WORK TASK:
For each statement, answer yes or no as to whether it agrees with the econometrics problem set page below, and quote the exact words that decide it: (a) Students who do not submit the assignment will see their grade change. (b) Answers may be submitted as a PDF file built from a Quarto file. (c) Copying from previous assignments counts as cheating.

QUOTED PASSAGE:
------------------------------------------------------------

Problem Set 3: Causality and Review

EC 421: Introduction to Econometrics

Author

Edward Rubin

1 Instructions

Due Upload your answer on Canvas before 11:59 pm (Pacific) on Thursday, 13 June 2025.

Optional This assignment is optional. If you submit it on Canvas, we will grade it, and it will replace the lowest grade among your assignments. If you do not submit it, your grade will not change.

Important You must submit your answers as an HTML or PDF file, built from an RMarkdown (.RMD) or Quarto (.qmd) file. Do not submit the .RMD or .qmd file. You will not receive credit for it.

Integrity If you are suspected of cheating, then you will receive a zero—for the assignment and possibly for the course. We may report you to the dean. Cheating includes copying from your classmates, from the internet, and from previous assignments.

------------------------------------------------------------

INFORMATION SHOWN:
First-principles data

An O atom (bonded to 1 In and 3 Zn at 1.98 to 2.07 Å) in amorphous InGaZnO4 of low density (4.75 g/cm³) (defect-free, quenched sample 5) was studied in HSE06 on r²SCAN geometries (remark: such values missed their lab check; a learned potential made the glass), where its ¹⁷O quadrupolar coupling constant C_Q equals 3.10 MHz.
{"formula": "Ti4HgPbC2", "sg": "P-6m2", "case": "(11-20)-oriented surface, 4.7 Å thick film", "xc": "r²SCAN", "WF [eV]": 3.54}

------------------------------------------------------------

TASK SOLUTION:
(a) No: "If you do not submit it, your grade will not change."
(b) Yes: "You must submit your answers as an HTML or PDF file, built from an RMarkdown (.RMD) or Quarto (.qmd) file."
(c) Yes: "Cheating includes copying from your classmates, from the internet, and from previous assignments."